If Facebook Status messages are an accurate barometer for the mood of the nation's youth more than 24 hours after the election (better than YouTube comments), then the mood among twentysomething liberals on this side of the United States (the ones on my Friends list, anyway) is a mixture of pride and anger: proud of America, pissed at California. How could a state help elect the first black Muslim socialist terrorist president while simultaneously denying gays the right of marriage?

Y'know what, though? The only thing that surprises me regarding the Prop. 8 results is that people are surprised it passed.

Look, the presidency of Barack Obama is going to change a lot of things about this country on a cultural level. One thing it won't change, however, is how America feels about homosexuality. When every major presidential candidate opposes redefining marriage as between something other than one man and one woman, that should give you an idea of where we are collectively on this issue. We have reached a certain level of tolerance -- most Americans today appreciate gay-themed television shows and movies, have gay associates, and hell, even support the notion of civil unions -- but have not crossed that crucial plateau of all civil rights movements, the one that separates mere tolerance from actual acceptance. Even as they shake hands with an openly gay friend, too many straight people still need the comfort of knowing that person is "the Other." And one of the last things heterosexuals have to give them that comfort is disallowing the redefinition of the word "marriage."

How, then, do we get over that bridge? Not sure. I do know we have placed a supposedly transformational figure in the White House, a figure who at this moment holds a lot of influence over the attitudes of the nation -- especially African Americans, 70 percent of whom in California supported Prop 8. Several articles have pointed out that number, and while I find it somewhat divisive to blame the increased amount of blacks and Latinos who voted for the passage of the proposition, it should be addressed by the gay community, as Andrew Sullivan has said, and Obama is the man in a position to make a signiciant difference regarding that demographic specifically. He has repeatedly voiced his opposition to any sort of national gay marriage amendment, saying it should be left up to the states and individual denominations, but has also pledged federal recognition of state-sanctioned civil unions. Believe it when you see it (which probably won't be until after 2012, if it happens). It is a start, though.

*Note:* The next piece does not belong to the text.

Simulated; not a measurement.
{"title": "GeH₄(g) → GeH₃* + H*, at the two atoms of one dimer (bare Ge and bare Ge) on otherwise H-covered Si(001)-2×1", "sort": "dissociative adsorption", "process": "epitaxy on Si from the vapour, or its doping, pretreatment or contamination", "equation": "GeH₄(g) → GeH₃* + H*", "surface": "H-covered Si(001)-2×1: rows of dimers, eight to a cell. Each dangling bond bears H, except at the reacting site. The site is the two atoms of one dimer (Ge and Ge), which are bare. What it costs to uncover a site isn't counted. In the equation, * marks a group on the surface.", "molecules": ["germane"], "series": [{"series": "dissociative adsorption, as the site's atoms change (reaction: GeH₄(g) → GeH₃* + H*; crystal: Si; face: (001)-2×1; cover of the other sites: H; site: the two atoms of one dimer)", "what_changes": "the site's atoms", "here": "at the two atoms of one dimer (bare Ge and bare Ge)"}, {"series": "dissociative adsorption, as the reaction changes (crystal: Si; face: (001)-2×1; cover of the other sites: H; at the two atoms of one dimer (bare Ge and bare Ge))", "what_changes": "the reaction", "here": "GeH₄(g) → GeH₃* + H*"}, {"series": "dissociative adsorption, as the cover of the other sites changes (reaction: GeH₄(g) → GeH₃* + H*; crystal: Si; face: (001)-2×1; at the two atoms of one dimer (bare Ge and bare Ge))", "what_changes": "the cover of the other sites", "here": "H"}, {"series": "dissociative adsorption, as the face changes (reaction: GeH₄(g) → GeH₃* + H*; crystal: Si; cover of the other sites: H; site's atoms: Ge and Ge)", "what_changes": "the face", "here": "(001)-2×1, at the two atoms of one dimer (bare Ge and bare Ge)"}], "method": {"slab": "The slab has 7 atomic layers, and was built at the bulk's r²SCAN+rVV10 lattice constants. Its lowest two layers are held, as is the underside's ending of H. The top's reconstruction and cover were chosen, and weren't tested against others. For this record DFT relaxed all but the 64 held atoms of the slab's 158 (Ge₂Si₁₁₀H₄₆), in a periodic cell of 15.37 by 15.37 Å at 90° (2.36 nm²) that is 25 Å high.", "dft": "Plane-wave PAW DFT in our DFT code, with a cutoff of 510 eV (around which the plane waves fade out), the single k-point (0.25, 0.25), Gaussian smearing of 0.02 eV and a dipole correction. Each gas is one molecule in a box, at the same cutoff. Structures were converged on r²SCAN+rVV10's own forces, to 0.03 eV/Å unless a doubt says otherwise, by our optimiser, in which a learned potential only chooses the next point. Each energy is then a single point with a search for lower electronic states, magnetic ones included. The values in HSE06-D3(BJ), rev-vdW-DF2, RPBE and ωB97M-V are such single points on r²SCAN+rVV10's structures, and not those methods' own minima or saddles. RPBE has no dispersion term, so can put a state that dispersion binds, as it does a large adsorbed molecule, far too high.", "search": "Paths were searched with the potential PET-MAD (PET-MAD-S 1.6, learned from r²SCAN without spin), with D3(BJ) added. From 2 choices of reacting atoms it relaxed 99 poses with the bonds half made, tried to climb from 5 of them to saddles, and drove the bonds from 10 other starts, and found 8 paths, repeats included. 2 of the lowest paths were then tried in DFT. The record gives one that runs downhill from the gas if there is one, and otherwise the lowest, preferring those without side reactions. Each saddle has a negative curvature in DFT, and was followed down on both sides. A lower path, or another reaction altogether, may exist. Any barrier between the gas and the path's start wasn't searched for in DFT.", "clusters": "A value “on a cluster” is the slab's in ωB97M-V, plus the named method's less ωB97M-V's on H16Ge3Si7, which is cut from each structure around the reacting atoms, with H on its 12 cut bonds. A gas is its own cluster. Those runs are our DFT code's, all-electron and scalar-relativistic, with the functionals in x2c-TZVPPall with added diffuse functions, and with no counterpoise correction. CCSD(T) is on restricted Hartree–Fock orbitals, with a frozen core and frozen natural orbitals, in x2c-TZVPPall, and MP2 adds the step to x2c-QZVPPall with diffuse functions, without extrapolating. Whatever the cluster leaves out, such as most of a molecule's binding by dispersion, stays the hybrid's. As a test of the cut, the change from r²SCAN+rVV10 to ωB97M-V in the barrier differs by 0.03 eV between cluster and slab, or 5% of that value.", "zero_point_terms": "They are harmonic, from the vibrations of 11 atoms at and around the reacting bonds, with all the others held.", "warnings": "The optimiser's points go through the program's interface for dynamics, which can warn of a trajectory's energy whenever the search jumps to an unrelated structure. A real change of electronic state at a given structure shows against its single point, and is then listed as a doubt."}, "known_errors": ["This sort of step missed our check against measurements. Against 5 measured activation energies of hydrides' and HCl's sticking on Si(001) and Ge(001), with zero-point terms added and the lowest of our mechanisms for each, r²SCAN+rVV10 was off by 0.35 eV on average (132% of their mean size), and too low in each. On the same structures the error was 0.32 eV (121%) in HSE06-D3(BJ), 0.25 eV (94%) in rev-vdW-DF2, 0.24 eV (88%) in RPBE. Of 4 differences over 0.3 eV between those cases, r²SCAN+rVV10 had the right sign in 4, and was off by 0.14 eV (30%) on average. An apparent activation energy of sticking is only a rough measure of the saddle's energy from the gas.", "In 94 random steps of this kind, a second search with two to four times the tries found a path more than 0.1 eV lower, or one with no barrier, in 6, where barriers averaged 1.0 eV. Six slower ones hadn't ended, and neither search can find a mechanism that wasn't among its routes.", "On our structures, mostly of non-metals, VASP's single points repeated 133 of r²SCAN+rVV10's barriers to 0.008 eV on average (1% of their mean size), and 159 reaction energies to 0.012 eV (1%). A finer k-mesh moved such values by under 0.01 eV on average (under 1%), and by 0.17 eV at most.", "Energies are electronic ones, extrapolated to no smearing, with no zero-point, thermal or entropy terms and no spin–orbit coupling. They hold for this slab and coverage, and the slab's size wasn't varied for this case."], "reacting_bonds": {"site_and_mechanism": "GeH₃ goes to a surface Ge atom and H to the other", "bonds_to_form": ["Ge159–Ge12", "H160–Ge11"], "bonds_to_break": ["Ge159–H160"]}, "outcome": "One saddle was found on the path.", "values": [{"quantity": "barrier", "definition": "The energy of the saddle less that of the path's start.", "eV": {"r²SCAN+rVV10": 0.55, "CCSD(T) on a cluster": 0.71, "HSE06-D3(BJ)": 0.59, "rev-vdW-DF2": 0.61, "RPBE": 0.63, "ωB97M-V": 0.76}, "agreement": "The slab's 4 methods with dispersion span 0.21 eV, or 38% of r²SCAN+rVV10's value.", "zero_point_term_to_add_eV": {"r²SCAN+rVV10": -0.05}}, {"quantity": "saddle's energy from the gas", "definition": "The energy of the saddle less that of the reactants apart. It's negative where the saddle lies below the gas's level.", "eV": {"r²SCAN+rVV10": 0.22, "CCSD(T) on a cluster": 0.4, "HSE06-D3(BJ)": 0.16, "rev-vdW-DF2": 0.31, "RPBE": 0.68, "ωB97M-V": 0.37}, "agreement": "The slab's 4 methods with dispersion agree on the sign, and span 0.21 eV, or 95% of r²SCAN+rVV10's value. RPBE, without dispersion, has the same sign as r²SCAN+rVV10.", "zero_point_term_to_add_eV": {"r²SCAN+rVV10": -0.02}}, {"quantity": "reverse barrier",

Of course, I'm sure the gay community is tired of being stuck in such a disheartening stasis. For every Massachusetts and Connecticut, there's a California, Arizona, Florida and 27 other states with same-sex marriage bans. It's tough. And I say that with no little empathy. Gay rights has been a huge issue with me since teenagehood. It was the first politically divisive subject I took a definitive stance on -- most likely because my aunt, who had known a lot of gay people acting in New York during the '80s (many of whom succumbed to AIDS), ground a forceful brand of tolerance into the heads of her nieces and nephews from a young age -- and remains the one position where there is zero grey area for me. The first article I ever had published (using that term loosely) was a debate in the Oxnard High School paper with my hyper-Christian (but otherwise hip -- again, loosely speaking) math teacher the last time California went through this. Prop 22 passed by a much large margin in 2000 than Prop 8 did two days ago. So the wall is chipping. But you can't submit to the shock, because historically speaking, it's not particularly shocking. You just have to keep hammering the wall.

And look on the bright side, California: At least you get the Super Train!